Answer
${f^{\left( 8 \right)}}\left( 0 \right) = - 1575$
Work Step by Step
Write $f\left( x \right) = \sqrt {1 - {x^2}} = {\left( {1 + \left( { - {x^2}} \right)} \right)^{1/2}}$.
By Theorem 3:
${\left( {1 + x} \right)^a} = 1 + \dfrac{a}{{1!}}x + \dfrac{{a\left( {a - 1} \right)}}{{2!}}{x^2} + \dfrac{{a\left( {a - 1} \right)\left( {a - 2} \right)}}{{3!}}{x^3} + \cdot\cdot\cdot + \left( {\begin{array}{*{20}{c}}
a\\
n
\end{array}} \right){x^n} + \cdot\cdot\cdot$
converges for $\left| x \right| \lt 1$.
Setting $a = \dfrac{1}{2}$ and substituting $ - {x^2}$ for $x$ in the series above gives
$f\left( x \right) = \sqrt {1 - {x^2}} = {\left( {1 + \left( { - {x^2}} \right)} \right)^{1/2}}$
$ = 1 - \dfrac{{\dfrac{1}{2}}}{{1!}}{x^2} + \dfrac{{\dfrac{1}{2}\left( { - \dfrac{1}{2}} \right)}}{{2!}}{x^4} - \dfrac{{\dfrac{1}{2}\left( { - \dfrac{1}{2}} \right)\left( { - \dfrac{3}{2}} \right)}}{{3!}}{x^6} + \cdot\cdot\cdot + {\left( { - 1} \right)^n}\left( {\begin{array}{*{20}{c}}
{1/2}\\
n
\end{array}} \right){x^{2n}} + \cdot\cdot\cdot$
converges for $\left| { - {x^2}} \right| \lt 1$.
Thus,
$f\left( x \right) = \mathop \sum \limits_{n = 0}^\infty {\left( { - 1} \right)^n}\left( {\begin{array}{*{20}{c}}
{1/2}\\
n
\end{array}} \right){x^{2n}}$, ${\ \ \ }$ converges for $\left| x \right| \lt 1$.
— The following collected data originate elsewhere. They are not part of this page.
DFT results

At the PET-OMAD-S (machine-learned potential) level, PdCaTe (I4_1md) shows a lowest optical phonon frequency at Γ (imaginary shown as negative) of 36.83 cm⁻¹.
At the PET-OMAD-S (machine-learned potential) level, PdTi2Si2 (Immm) shows a lowest optical phonon frequency at Γ (imaginary shown as negative) of 127.3 cm⁻¹.
According to rVV10, Ca3Na3AsSb2 (P-62m) has a lowest optical phonon frequency at Γ (imaginary shown as negative) of 71.59 cm⁻¹.
At the r2SCAN level, GaAuTe2 (I-42d) (on the lattice of AuAlTe2) shows a lowest optical phonon frequency at Γ (imaginary shown as negative) of 19.37 cm⁻¹.
According to MACE-MPA-0 (machine-learned potential), GaInPSb (P3m1) (+2.25% shear strain between [0001] and [1-100]) has a lowest optical phonon frequency at Γ (imaginary shown as negative) of 50.30 cm⁻¹.
According to r2SCAN, In3AlMg2Y6 (I4mm) (on the lattice of Y6Zn2AlIn3) has a lowest optical phonon frequency at Γ (imaginary shown as negative) of 71.02 cm⁻¹.
According to r2SCAN, HfAgSb (P4/nmm) has a lowest optical phonon frequency at Γ (imaginary shown as negative) of 57.65 cm⁻¹.
At the r2SCAN level, TiSc2N (Immm) (on the lattice of Sc2ZrN) shows a lowest optical phonon frequency at Γ (imaginary shown as negative) of 153.0 cm⁻¹.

DFT results

Formula, Symmetry, System, Method, Result
rock-salt NaF, Fm-3m, +2% uniaxial strain along [110], MACE-MPA-0 (machine-learned potential), lowest zone-centre optic mode frequency (negative when imaginary) 188.7 1/cm
VFe2Al, Fm-3m, "-4.5% uniaxial strain along [001], other dimensions held", DFT-LDA, lowest zone-centre optic mode frequency (negative when imaginary) 266.5 1/cm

According to Maclaurin series: $f\left( x \right) = \mathop \sum \limits_{n = 0}^\infty \dfrac{{{f^{\left( n \right)}}\left( 0 \right)}}{{n!}}{x^n}$.
We set $n=4$ in the series $f\left( x \right) = \mathop \sum \limits_{n = 0}^\infty {\left( { - 1} \right)^n}\left( {\begin{array}{*{20}{c}}
{1/2}\\
n
\end{array}} \right){x^{2n}}$, such that the coefficient of ${x^8}$ be ${\left( { - 1} \right)^4}\left( {\begin{array}{*{20}{c}}
{1/2}\\
4
\end{array}} \right)$.
Thus,
$\dfrac{{{f^{\left( 8 \right)}}\left( 0 \right)}}{{8!}} = {\left( { - 1} \right)^4}\left( {\begin{array}{*{20}{c}}
{1/2}\\
4
\end{array}} \right)$
${f^{\left( 8 \right)}}\left( 0 \right) = {\left( { - 1} \right)^4}\left( {\begin{array}{*{20}{c}}
{1/2}\\
4
\end{array}} \right)8! = \dfrac{{\dfrac{1}{2}\left( { - \dfrac{1}{2}} \right)\left( { - \dfrac{3}{2}} \right)\left( { - \dfrac{5}{2}} \right)}}{{4!}}8! = - \dfrac{{15}}{{16}}\left( {5\cdot 6\cdot 7\cdot 8} \right)$
So, ${f^{\left( 8 \right)}}\left( 0 \right) = - 1575$.